Perhaps it’s my fondness for oversharing, but I, for one, do not believe that a roommate profile is the proper place to demonstrate one’s self-restraint. I don’t have to hear about the comedy of errors that was your seventh-grade spring semiformal (Did Lorenzo really think that line would work?), but if you have a tendency to power through the Devil’s hour watching “Golden Girls” reruns and crying, I’d like to know that. (Caveat: That’s my Tuesday routine, too.)
 
My future home at the University of Arizona will be Yuma Hall, an honors dorm situated near a handful of academic buildings. I’ve never actually stepped inside Yuma, but I did sit on a power grid not far from the front door while my mother furiously snapped photos for relatives who, as products of the Cal State commuter school system, have never lived on campus and view dorm life as an quaint experiment, like a biosphere or an amusement park where the robots go berserk and kill people.
 
I think that momentary brush with general proximity is sufficient preparation for the day-to-day realities of doing homework, watching TV and brushing my teeth alongside 183 strangers who might not find my habit of warbling along to Cole Porter at four in the morning quite so, er, endearing.
 
Why did I choose Yuma, you ask? I give you, my criteria for dorms:
functioning windows
honors exclusive
architectural character
not haunted
strategically situated
not haunted
reasonably priced
not haunted
 
It’s a historic building. There are in-room sinks. Every year students host a Halloween extravaganza in the basement, not unlike the beloved Frazier Fright Night here at Las Vegas Academy.
 
These are my priorities.

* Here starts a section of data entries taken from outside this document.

Cu 6.643 9.875 14.861
Se 6.383 7.744 15.816
Te 6.224 0.008 15.875
Se 5.408 4.239 15.88
Se 7.085 11.968 15.9
Se 4.728 12.388 16.164
Se 7.761 4.634 16.261

A (201) slab with O added as an adsorbate (24 Cu, 1 O, 30 Se and 6 Te atoms), relaxed in RPBE with the first 40 atoms held:
61
Lattice="8.3837 0 0 0 15.5781 0 0 0 23.0255" pbc="T T F"
Se 0.622 4.482 5.514
Se 3.656 12.306 5.611
Se 2.975 4.877 5.895
Te 2.16 9.109 5.9
Se 1.299 12.726 5.876
Se 2.001 1.372 5.959
Cu 7.971 6.115 6.83
Cu 0.037 2.549 6.892
Cu 3.847 2.729 6.908
Cu 4.276 10.376 6.95
Cu 1.74 14.819 6.914
Cu 0.272 10.699 6.96
Cu 5.042 13.709 7.006
Cu 2.347 6.851 7.121
Te 6.266 4.03 7.5
Se 6.335 11.715 7.532
Se 5.079 0.407 7.637
Se 7.495 0.406 7.642
Se 5.05 8.161 7.618
Se 7.476 8.244 7.65
Se 0.889 2.987 9.302
Se 3.303 2.987 9.302
Se 0.889 10.753 9.34
Se 3.303 10.753 9.34
Se 2.096 7.153 9.49
Te 2.096 14.929 9.482
Cu 6.288 12.111 9.981
Cu 6.288 4.198 10.19
Cu 0.07 8.41 10.238
Cu 4.122 8.41 10.238
Cu 4.262 0.706 10.288
Cu 8.314 0.706 10.288
Cu 2.096 4.919 10.335
Cu 2.096 12.583 10.545
Se 6.288 1.963 11.036
Te 6.288 9.765 11.044
Se 5.081 6.13 11.223
Se 7.495 6.13 11.223
Se 5.081 13.941 11.185
Se 7.495 13.941 11.185
Se 0.905 1.064 12.705
Se 3.3 1.038 12.75
Se 0.873 8.734 12.888
Se 3.291 8.722 12.868
Se 1.944 12.932 12.944
Te 2.144 5.148 13.004
Cu 5.878 2.395 13.33
Cu 3.251 10.985 13.533
Cu 3.938 14.334 13.496
Cu 0.393 3.145 13.569
Cu 4.534 6.359 13.626
Cu 8.342 6.58 13.638
Cu 6.457 9.791 13.608
Cu 8.076 13.677 13.576
Se 6.349 7.683 14.6
Se 5.424 4.257 14.742
Se 6.853 11.839 14.709
O 7.293 15.004 14.746
Te 5.59 0.276 14.888
Se 4.56 12.435 14.95
Se 7.799 4.654 15.05

A (201) slab with O added as an adsorbate (24 Cu, 1 O, 30 Se and 6 Te atoms), relaxed in RPBE with the first 40 atoms held:
61
Lattice="8.3837 0 0 0 15.5781 0 0 0 23.0255" pbc="T T F"
Se 0.622 4.482 5.514
Se 3.656 12.306 5.611
Se 2.975 4.877 5.895
Te 2.16 9.109 5.9
Se 1.299 12.726 5.876
Se 2.001 1.372 5.959
Cu 7.971 6.115 6.83
Cu 0.037 2.549 6.892
Cu 3.847 2.729 6.908
Cu 4.276 10.376 6.95
Cu 1.74 14.819 6.914
Cu 0.272 10.699 6.96
Cu 5.042 13.709 7.006
Cu 2.347 6.851 7.121
Te 6.266 4.03 7.5
Se 6.335 11.715 7.532
Se 5.079 0.407 7.637
Se 7.495 0.406 7.642
Se 5.05 8.161 7.618
Se 7.476 8.244 7.65
Se 0.889 2.987 9.302
Se 3.303 2.987 9.302
Se 0.889 10.753 9.34
Se 3.303 10.753 9.34
Se 2.096 7.153 9.49
Te 2.096 14.929 9.482
Cu 6.288 12.111 9.981
Cu 6.288 4.198 10.19
Cu 0.07 8.41 10.238
Cu 4.122 8.41 10.238
Cu 4.262 0.706 10.288
Cu 8.314 0.706 10.288
Cu 2.096 4.919 10.335
Cu 2.096 12.583 10.545
Se 6.288 1.963 11.036
Te 6.288 9.765 11.044
Se 5.081 6.13 11.223
Se 7.495 6.13 11.223
Se 5.081 13.941 11.185
Se 7.495 13.941 11.185
Se 3.297 8.904 12.712
Se 0.9 8.716 12.754
Se 0.901 0.897 12.856
Se 3.333 0.985 12.881
Te 2.242 4.98 12.96
Se 2.011 13.093 12.97
Cu 3.354 11.141 13.328
Cu 6.217 2.169 13.389
Cu 7.063 10.011 13.504
Cu 4.624 5.88 13.636
Cu 0.167 6.504 13.586
Cu 8.092 14.009 13.584
Cu 4.105 14.36 13.578
Cu 0.556 3.032 13.719
O 5.41 7.295 14.707
Se 7.091 12.033 14.732
Te 6.221 15.537 14.691
Se 5.698 4.005 14.811
Se 7.013 7.97 14.812
Se 4.69 12.399 14.882
Se 7.986 4.654 15.119

A (201) slab (24 Cu, 30 Se and 6 Te atoms), relaxed in RPBE with the first 40 atoms held:
60
Lattice="8.3837 0 0 0 15.5781 0 0 0 23.0255" pbc="T T F"
Se 0.622 4.482 5.514
Se 3.656 12.306 5.611
Se 2.975 4.877 5.895
Te 2.16 9.109 5.9
Se 1.299 12.726 5.876
Se 2.001 1.372 5.959
Cu 7.971 6.115 6.83
Cu 0.037 2.549 6.892
Cu 3.847 2.729 6.908
Cu 4.276 10.376 6.95
Cu 1.74 14.819 6.914
Cu 0.272 10.699 6.96
Cu 5.042 13.709 7.006
Cu 2.347 6.851 7.121
Te 6.266 4.03 7.5
Se 6.335 11.715 7.532
Se 5.079 0.407 7.637
Se 7.495 0.406 7.642
Se 5.05 8.161 7.618
Se 7.476 8.244 7.65
Se 0.889 2.987 9.302
Se 3.303 2.987 9.302
Se 0.889 10.753 9.34
Se 3.303 10.753 9.34
Se 2.096 7.153 9.49
Te 2.096 14.929 9.482
Cu 6.288 12.111 9.981
Cu 6.288 4.198 10.19
Cu 0.07 8.41 10.238
Cu 4.122 8.41 10.238
Cu 4.262 0.706 10.288
Cu 8.314 0.706 10.288
Cu 2.096 4.919 10.335
Cu 2.096 12.583 10.545
Se 6.288 1.963 11.036
Te 6.288 9.765 11.044
Se 5.081 6.13 11.223
Se 7.495 6.13 11.223
Se 5.081 13.941 11.185
Se 7.495 13.941 11.185
Se 0.913 0.935 12.824
Se 3.331 0.974 12.875
Se 0.903 8.737 12.875
Se 3.311 8.749 12.863
Te 2.154 5.122 13.012
Se 1.988 13.019 12.982
Cu 6.083 2.221 13.408
Cu 3.221 11.016 13.48
Cu 4.595 6.271 13.621
Cu 8.366 6.578 13.633
Cu 6.542 9.816 13.616
Cu 8.005 13.842 13.566
Cu 4.068 14.327 13.569
Cu 0.485 3.061 13.654
Se 6.373 7.688 14.573
Te 6.213 15.532 14.618
Se 5.501 4.168 14.685
Se 6.958 11.892 14.691
Se 4.609 12.381 14.922
Se 7.839 4.638 15.039

A (201) slab with Cu2Se7Te beyond the crystal's formula (30 Cu, 42 Se and 8 Te atoms), relaxed in r2SCAN:
80
Lattice="8.2803 0 0 0 15.2299 0 0 0 29.0381" pbc="T T F"
Se 3.466 4.225 7.594
Te 1.289 2.957 8.306
Se 0.758 14.05 8.349
Se 3.264 6.495 8.502
Se 0.938 6.747 8.684
Se 3.092 14.352 8.748
Se 1.96 10.954 8.843
Cu 7.99 0.482 9.539
Cu 1.458 8.833 9.623
Cu 0.042 12.181 9.648
Cu 0.005 4.741 9.729
Cu 2.353 1.146 9.8
Cu 4.302 4.711 9.836
Cu 3.857 12.281 9.777
Te 6.222 13.699 10.019
Se 6.302 6.04 10.113
Se 7.293 10.124 10.297
Se 4.936 10.176 10.298
Se 4.784 2.387 10.434
Se 7.173 2.455 10.377
Se 2.008 1.472 12.115
Se 0.843 4.921 12.075
Se 3.231 4.952 12.072
Te 2.024 9.013 12.104
Se 0.834 12.588 12.093
Se 3.208 12.612 12.159
Cu 6.193 6.387 12.405
Cu 6.239 13.833 12.559
Cu 0.019 2.688 12.844
Cu 4.194 10.366 12.832
Cu 8.176 10.386 12.836
Cu 4.046 2.677 12.871
Cu 1.999 14.548 13
Cu 1.939 6.757 13.221
Te 6.197 4.087 13.54
Se 6.194 11.661 13.514
Se 7.416 8.155 13.646
Se 5.012 0.469 13.729
Se 7.388 0.497 13.679
Se 5.026 8.137 13.67
Se 3.268 3.059 15.31
Se 0.892 3.03 15.359
Se 0.864 10.602 15.392
Se 3.254 10.62 15.368
Se 2.086 7.096 15.524
Te 2.083 14.67 15.498
Cu 6.341 12.001 15.817
Cu 6.281 4.209 16.038
Cu 8.261 0.839 16.194
Cu 4.235 0.85 16.167
Cu 0.104 8.371 16.203
Cu 4.086 8.391 16.206
Cu 2.042 4.924 16.479
Cu 2.087 12.37 16.634
Se 6.273 2.055 16.924
Se 5.072 6.145 16.879
Se 7.446 6.169 16.945
Te 6.256 9.744 16.934
Se 5.049 13.805 16.967
Se 7.438 13.837 16.963
Se 3.496 1.141 18.604
Se 1.107 1.073 18.661
Se 0.987 8.633 18.741
Se 3.345 8.581 18.74
Se 1.979 12.717 18.925
Te 2.058 5.058 19.019
Cu 5.928 2.382 19.238
Cu 3.978 14.047 19.202
Cu 4.423 6.477 19.261
Cu 8.275 14.016 19.309
Cu 8.238 6.576 19.39
Cu 6.822 9.924 19.416
Cu 0.29 3.046 19.499
Se 6.32 7.804 20.195
Se 5.188 4.405 20.29
Se 7.342 12.01 20.354
Se 5.016 12.262 20.536
Te 6.991 0.57 20.732
Se 7.522 4.708 20.689
Se 4.814 14.532 21.444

I opted for Yuma for the same reason that I tossed aside a well-worn suburban school system in favor of a rundown, ramshackle campus a stone’s throw away from some of the sketchiest streets in the Southwest. It’s because I wanted to challenge myself (as much as one can challenge oneself in a comfortable, well-kept honors dorm), and also because I am not afraid of inconsistent heating, questionable plumbing and other harsh vagaries of human innovation circa 1939.
 
Thirteen years in the Clark County School District in Nevada has bred a hardiness in my soul comparable to that of a crusty mountain hermit in the Gabby Hayes mode.
 
As of now, I have few plans apart from trying to see if a friend of mine, Lisa, can transfer into my dorm so that we can room together. Maintaining some semblance of normality — that’s the key, I assume, to surviving freshman year.
 
Lisa is smart, driven, composed, and I’m… I can make microwave quesadillas? Sometimes? If the cheese is already shredded? Clearly I am the ideal.
 
Even if Lisa can’t finagle things to get into Yuma, I know I’m a top prize. Potential roommates will throw themselves at my feet like so many roses tossed at an aging matinee idol squeaking his way through “Death of a Salesman” in a Midwestern dinner theater.
 
I’m sure that’ll happen. Any day now.